The trade secretary Liz Truss will formally apply for Britain to join the Comprehensive and Progressive Trans-Pacific Partnership in a meeting with ministers from Japan and New Zealand tomorrow.
The nine trillion pound partnership includes key players like Australia, Canada, Japan, Mexico, and Singapore and will boost UK trade in growth markets like Mexico and Malaysia.
It covers around 500 million people and 13% of the world’s economy, while containing some of the worlds biggest growth regions.
“Joining CPTPP will create enormous opportunities for UK businesses that simply weren’t there as part of the EU and deepen our ties with some of the fastest-growing markets in the world” said Truss.
“It will mean lower tariffs for car manufacturers and whisky producers, and better access for our brilliant services providers, delivering quality jobs and greater prosperity for people here at home.”
Making a sly reference to Barack Obama’s infamous “back of the queue” speech from the European referendum campaign in 2016, Truss added: “We’re at the front of the queue and look forward to starting formal negotiations in the coming months.”
The plan to join has been in the works for some time and last week this site reported that the move was imminent.
It has been hailed by business groups too.
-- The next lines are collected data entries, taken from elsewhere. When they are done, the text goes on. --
First-principles data

* tetragonal LaMn$_{2}$Si$_{2}$ (#139), under biaxial strain of +1.5% in the (001) plane: PET-OMat-S (machine-learned potential) energy relative to the unstrained cell 3.571 meV/atom, mean in-plane stress, positive in tension 2.245 GPa
* orthorhombic SnSiO$_{4}$ (#65), uniaxial [100] strain of +0.5%: PBE energy relative to the unstrained cell 0.251 meV/atom, uniaxial stress, positive in tension 1.862 GPa
* trigonal AlBN$_{2}$ (#156), under biaxial strain of -1.2% in the (0001) plane: PBE energy relative to the unstrained cell 4.209 meV/atom, mean in-plane stress, positive in tension -6.755 GPa
* tetragonal molybdenum monoboride, under biaxial strain of +3% in the (100) plane: PET-OMAD-S (machine-learned potential) energy relative to the unstrained cell 27.91 meV/atom, mean in-plane stress, positive in tension 13.99 GPa
* rhombohedral MgZnO$_{2}$ (#166), under biaxial strain of -4.5% in the (0001) plane: SevenNet-0 (machine-learned potential) energy relative to the unstrained cell 42.30 meV/atom, mean in-plane stress, positive in tension -16.48 GPa
* Ni2P (P-62m), -1.2% uniaxial strain along [0001]: PBE (remark: doubtful) energy relative to the unstrained cell 0.339 meV/atom
* orthorhombic TaNbP$_{2}$ (#25), biaxially strained by -3% in the (001) plane, cell otherwise fixed: PET-OMAD-S (machine-learned potential) energy relative to the unstrained cell 45.06 meV/atom, mean in-plane stress, positive in tension -16.64 GPa
* monoclinic Sn$_{5}$Si$_{3}$ (#8), under +1.5% shear between [010] and [001]: optB88-vdW energy relative to the unstrained cell 0.618 meV/atom, shear stress 0.444 GPa
* monoclinic Pt$_{2}$Co$_{2}$GeSi$_{3}$ (#6), under biaxial strain of -1.2% in the (001) plane: PET-MAD-S 1.6 (machine-learned potential) energy relative to the unstrained cell 3.741 meV/atom, mean in-plane stress, positive in tension -3.709 GPa
* tetragonal VTiCN (#123), uniaxial [001] strain of -1%: PBEsol (remark: doubtful) energy relative to the unstrained cell 1.879 meV/atom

CBI head Lord Bilimoria said it “marks a new chapter for our independent trade policy” and “has the potential to deliver new opportunities for UK business across different sectors.”
The Federation of Small Businesses chairman Mike Cherry chimed in too: “Membership of the CPTPP would be a hugely welcome development to all small businesses looking to either expand or begin their trading journeys.
“Crucially, at the very heart of this agreement is an SME chapter, something that we have lobbied for the inclusion of in every FTA, ensuring that no business is left behind.
“This is truly a world-leading agreement and one that will genuinely help small firms to thrive and succeed more than ever.”